There are two primary objectives in setting fees at a CCRC Two logical and desirable goals for setting fees at communities are:

  • Group equity, and
  • Constraints on increases in monthly fees

Group equity requires that pricing for a group of new residents be self-supporting. A group can be defined as all persons who moved in during a calendar year. The revenue a community derives from that group of new residents must at least be enough to cover the costs of services to those residents. When communities use monies from earlier groups to cover expenses for current groups, then the group equity is out of balance. It’s a pay as you go concept when it comes to group equity.

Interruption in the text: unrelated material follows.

composition, with solid SiO2 favoured", "450 to 650 °C": "unlimited growth, off the film's composition"}, "rev-vdW-DF2, if a metal atom can join or leave the film with one halogen, as at a kink": {"50 to 200 °C": "no growth of IrSi, with solid SiO2 favoured", "225 to 375 °C": "unlimited growth, off the film's composition, with solid C favoured", "400 to 425 °C": "unlimited growth, off the film's composition, with solid SiO2 favoured", "450 to 650 °C": "unlimited growth, off the film's composition"}}, "one_simulated_cycle": {"about": "Cycle 67 of rev-vdW-DF2's simulation at 225 °C, on each nm². Only the largest amounts are given.", "doses": [{"dose": "Ir(acac)3", "gases_given_off_less_taken_up": {"CH3CHCH2(g)": 0.39, "CH2CO(g)": 0.35, "Ir(acac)3(g)": -0.2, "H2(g)": 0.081, "C2H4(g)": 0.025, "H2O(g)": 0.013, "CO2(g)": 0.0062}, "left_after_its_purge": {"OH*": 4.2, "Cl*": 2.8, "CH3C(O)CHC(CH2)O*": 0.18, "CH2CO*": 0.11, "H*": 0.075, "CH3*": 0.05}, "change_in_solids": {"Ir3Si(s)": 0.098, "IrSi(s)": -0.095}}, {"dose": "Si2Cl6", "gases_given_off_less_taken_up": {"CH2CO(g)": 0.11, "C2H4(g)": 0.1, "CO2(g)": 0.082, "CH3CHCH2(g)": 0.019, "Si2Cl6(g)": -0.017}, "left_after_its_purge": {"OH*": 4.2, "Cl*": 2.9, "CH3C(O)CHC(CH2)O*": 0.078, "CH2CO*": 0.073}, "change_in_solids": {"IrSi(s)": 0.049}}, {"dose": "H2", "gases_given_off_less_taken_up": {"H2(g)": -0.94, "H2O(g)": 0.45, "HCl(g)": 0.1, "CH3CHCH2(g)": 0.089, "CH3CHO(g)": 0.07, "C2H4(g)": 0.021, "CH2CO(g)": 0.0082}, "left_after_its_purge": {"OH*": 3.8, "Cl*": 2.8, "H*": 0.87}, "change_in_solids": {}}]}, "simulated_window_up_to_400_°C": {"rev-vdW-DF2": "none", "r²SCAN+rVV10": "none", "optB88-vdW": "none", "RPBE": "none", "agreement": "No functional has one.", "rev-vdW-DF2, if every adsorbate crowds every other": "none", "rev-vdW-DF2, if a metal atom can join or leave the film with one halogen, as at a kink": "none", "self-limited growth, without the window's other conditions": {"rev-vdW-DF2": "none", "r²SCAN+rVV10": "none", "optB88-vdW": "250 to 350 °C", "RPBE": "none"}}}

and other runs of ours that the methods' notes cite mostly used earlier builds of the programs."], "on r²SCAN": ["The band edges are HSE06's, by our DFT code, 9.4 eV apart, with the top placed by VASP. Aligned by the mean electrostatic potential, HSE06's valence-band top lies 1.04 eV below r²SCAN's, and its conduction-band bottom 0.37 eV above r²SCAN's, whose gap is 8.04 eV with the supercell's settings. Unless it is said below, a deep level stays put while those edges move, so its depth changes by that edge's shift.", "The defect's levels aren't settled, since at a charge of +5 and +4 the whole cell rearranged.", "The study goes on without counting those runs of the defect, so none of the numbers below is settled. As the Fermi level rises through the gap, the defect's charge goes from +5 to +3, then +2, then +1, then 0, then −1, then −2, then −3. (+5/+3) lies 2.38 eV above the valence-band top and 7.07 eV below the conduction-band bottom. It takes more than one electron at once (negative U), and there the charge +4 lies 1.32 eV higher. (+3/+2) lies 3.82 eV above the valence-band top and 5.62 eV below the conduction-band bottom. (+2/+1) lies 4.13 eV above the valence-band top and 5.32 eV below the conduction-band bottom. (+1/0) lies 5.73 eV above the valence-band top and 3.71 eV below the conduction-band bottom. (0/−1) lies 5.95 eV above the valence-band top and 3.49 eV below the conduction-band bottom. (−1/−2) lies 7.02 eV above the valence-band top and 2.43 eV below the conduction-band bottom. (−2/−3) lies 7.09 eV above the valence-band top and 2.35 eV below the conduction-band bottom.", "At a charge of −3, it has 5 Ca at 2.49 to 2.94 Å, and 2 F atoms have moved 2.2 Å away from it. At a charge of −2, with one unpaired electron and 66% of the atoms' spin on one P, it has 4 Ca at 2.48 to 2.69 Å and 4 F at 2.74 to 3.02 Å, and one F atom has moved 2.4 Å away from it. At a charge of −1, it has 1 F at 1.86 Å, and one F atom has moved 1.6 Å away from it. At a charge of 0, with one unpaired electron and 76% of the atoms' spin on one P, it has 2 F at 1.91 to 1.97 Å, and one F atom has moved 1.1 Å away from it. At a charge of +1, it has 4 F at 1.99 Å, and one Ca atom has moved 1.1 Å away from it.", "Formation energy, not settled: 6.31 eV with the Fermi level in mid-gap (−11.11 eV at the valence-band top and −0.95 eV at the conduction-band bottom), under the conditions of growth that favour the defect most, with a chemical potential, counted from the element at 0 K, of 0.00 eV for P, in equilibrium with elemental P. Where the energy is below zero, the defect would form until it had moved the Fermi level.", "At a charge of +2 the defect can capture an electron from the conduction-band bottom, which frees 5.32 eV. Its luminescence isn't settled, since its levels aren't, so these numbers are only for information. The atoms then move, by 3.4 amu^½ Å in mass-weighted distance, and give 2.35 eV to phonons, so the emission peaks at 2.97 eV. Of that relaxation, 0.70 eV is the correction for the cell's size, mostly for the ions' polarisation beyond it. The motion and its forces are only those within the cell. By the forces that set off that motion, the phonons' mean energy is 54 meV, and so the Huang–Rhys factor is 44. That makes the band 0.83 eV wide at half its height in the cold, and 0.95 eV at 300 K. The two states' parabolas cross 0.94 eV up, which is the classical barrier to capture without light. Any error in HSE06's gap passes into these energies.", "At a charge of +5 and +4 at least one starting structure didn't settle, or rearranged the whole cell, and is left out. At a charge of +5 the correction for the cell's size is 7.4 eV. It takes the charge as a point, and hasn't been tested here at so high a charge, so what rests on that state is less sure than usual.", "These further numbers aren't settled. States at a charge of +5 and +4 aren't counted, since the whole cell rearranged. If they are counted, then by r²SCAN's own states, at +5, +4, +3, +2, +1, 0, −1, −2 and −3, (+5/+3) lies 3.58 eV above the valence-band top, and the uncounted state at a charge of +4 misses being stable by 1.44 eV.", "The chemical potentials rest on energies at 0 K in r²SCAN, by our DFT code, of the elements, the host and any competing phases, each relaxed within its symmetry and searched for lower magnetic states in small cells. Those phases were picked from lists of known and predicted crystals by earlier calculations and learned potentials' estimates, so one may have been missed. Unmeasured cells that seem to be only the host with a little of the guest weren't counted."], "on HSE06": ["The defect's levels aren't settled, since at a charge of +5 and +4 the whole cell rearranged. The study goes on without counting those runs of the defect, so none of the numbers below is settled.", "Our DFT code then relaxed the perfect cell and twelve of the defect's structures in HSE06, on the same lattice. The perfect cell's atoms hardly moved. The valence-band top is the perfect cell's highest level, moved by HSE06's step from its k-point to the true top, and the gap of 9.4 eV is HSE06's by our DFT code.", "At each structure's end our DFT code searched for a lower electronic state, with the net spin free. The atoms were held in that search, so it can miss a state that is lower only once they have moved. For the states that count it found none more than 0.03 eV lower.", "At a charge of −2 the defect was also relaxed from the structure and spin that it has in DD-RSH-CAM, which gave the state that counts, whose gain on relaxing is from there.", "As the Fermi level rises through the gap, the defect's charge goes from +5 to +3, then +1, then 0, then −1, then −2, then −3. (+5/+3) lies 2.84 eV above the valence-band top and 6.60 eV below the conduction-band bottom. It takes more than one electron at once (negative U), and there the charge +4 lies 1.43 eV higher. (+3/+1) lies 4.17 eV above the valence-band top and 5.27 eV below the conduction-band bottom. It takes more than one electron at once, but there the charge +2 lies 0.07 eV higher, so near that a negative U isn't shown. (+1/0) lies 5.89 eV above the valence-band top and 3.55 eV below the conduction-band bottom. (0/−1) lies 5.99 eV above the valence-band top and 3.46 eV below the conduction-band bottom. (−1/−2) lies 6.97 eV above the valence-band top and 2.47 eV below the conduction-band bottom. (−2/−3) lies 7.37 eV above the valence-band top and 2.07 eV below the conduction-band bottom.", "Counting from the valence-band top, the study from r²SCAN's energies, in the same gap, has (+5/+3) at 2.38 eV; (+3/+2) at 3.82 eV; (+2/+1) at 4.13 eV; (+1/0) at 5.73 eV; (0/−1) at 5.95 eV; (−1/−2) at 7.02 eV; (−2/−3) at 7.09 eV.", "At a charge of −3, it has 5 Ca at 2.48 to 2.92 Å, and 2 F atoms have moved 2.1 to 2.2 Å away from it. At a charge of −2, with one unpaired electron and 66% of the atoms' spin on one P, it has 4 Ca at 2.59 to 2.97 Å and 2 F at 2.70 to 2.94 Å, and one F atom has moved 2.3 Å away from it. At a charge of −1, it has 1 F at 1.80 Å, and one F atom has moved 1.6 Å away from it. At a charge of 0, with one unpaired electron and 69% of the atoms' spin on one P, it has 2 F at 1.89 to 1.96 Å, and one F atom has moved 1.0 Å away from it. At a charge of +1, it has 4 F at 1.98 Å, and one Ca atom has moved 1.1 Å away from it.", "The defect's own relaxation in HSE06 gained 0.05 eV at +5, 0.07 eV at +4, 0.05 eV at +3, 0.02 eV at +2, 0.03 eV at +1, 0.03 eV at 0, 0.05 eV at −1, 0.28 eV at −2 and 0.02 eV at −3.", "At a charge of +3 the defect can capture an electron from the conduction-band bottom, which frees 5.20 eV. Its luminescence isn't settled, since its levels aren't, so these numbers are only for information. The atoms then move, by 4.9 amu^½ Å in mass-weighted distance, and give 3.36 eV to phonons, so the emission peaks at 1.85 eV. Of that relaxation, 0.66 eV is the correction for the cell's size, mostly for the ions' polarisation beyond it. The motion and its forces are only those within the cell. By the forces that set off that motion, the phonons' mean energy is 55 meV, and so the Huang–Rhys factor is 61. That makes the band 1.02 eV wide at half its height in the cold, and 1.14 eV at 300 K. The two states' parabolas cross 0.25 eV up, which is the classical barrier to capture without light. Any error in HSE06's gap passes into these energies. This capture is at the level (+3/+2), 4.24 eV above the valence-band top and 5.20 eV below the conduction-band bottom. That isn't among the levels above, since the state at a charge of +2 misses being stable by 0.07 eV where it comes nearest. In that state, with one unpaired electron and 52% of the atoms' spin on one P, it has 4 F at 1.85 Å, and one Ca atom has moved 0.8 Å away from it.", "At a charge of +5 and +4 at least one starting structure didn't settle, or rearranged the whole cell, and is left out. At a charge of +5 the correction for the cell's size is 5.9 eV. It takes the charge as a point, and hasn't been tested here at so high a charge, so what rests on that state is less sure than usual.", "These further numbers aren't settled. States at a charge of +5 and +4 aren't counted, since the whole cell rearranged before the hybrid's own relaxation. If they are counted, then by HSE06's own states, at +5, +4, +3, +2, +1, 0, −1, −2 and −3, (+5/+3) lies 3.86 eV above the valence-band top, and the uncounted state at a charge of +4 misses being stable by 1.45 eV."], "on DD-RSH-CAM": ["The defect's levels aren't settled, since at a charge of +5 and +4 the whole cell rearranged. The study goes on without counting those runs of the defect, so none of the numbers below is settled.", "Our DFT code then relaxed the perfect cell and twelve of the defect's structures in DD-RSH-CAM, on the same lattice. The perfect cell's atoms hardly moved. The valence-band top is the perfect cell's highest level, moved by DD-RSH-CAM's step from its k-point to the true top, and the gap of 13.3 eV is DD-RSH-CAM's by our DFT code. DD-RSH-CAM's share of exact exchange falls from 100% at short range to 46% at long range, which is the inverse of the crystal's electronic permittivity, and is half way between at 0.3 Å.", "At each structure's end our DFT code searched for a lower electronic state, with the net spin free. The atoms were held in that search, so it can miss a state that is lower only once they have moved. For the states that count it found none more than 0.03 eV lower.", "At a charge of −2 the defect was also relaxed from the structure and spin that it has in HSE06, which gave the state that counts, whose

The second major goal of setting fees at communities is minimizing annual increases in monthly service fees. Most communities tie increases in monthly service fees to their own rate of increases in expenses. The benefit to consumers when CCRCs adhere to constraints on increases in monthly services fees is that they avail themselves of continuing care that has reasonably predictable future costs. Simply put, communities help residents when communities tie monthly services to their own internal rate of inflation.

The key to both group equity and constraints on monthly service fee increases is to set prices that allow the buildup of funds to cover the future shortfalls as a group matures and the demand for health care increases.  It is, however, an inexact science because there are so many variables that can affect costs, but communities do the best they can to predict even those factors out of their control.

Why should prospective residents care?  Simple, the financial lives of residents are intertwined with the financial well being of the community.  Understanding core financial principles offers some comfort in knowing that prices at CCRCs are, in most ways, for the overall benefit of the community, which in turn is good for individual residents.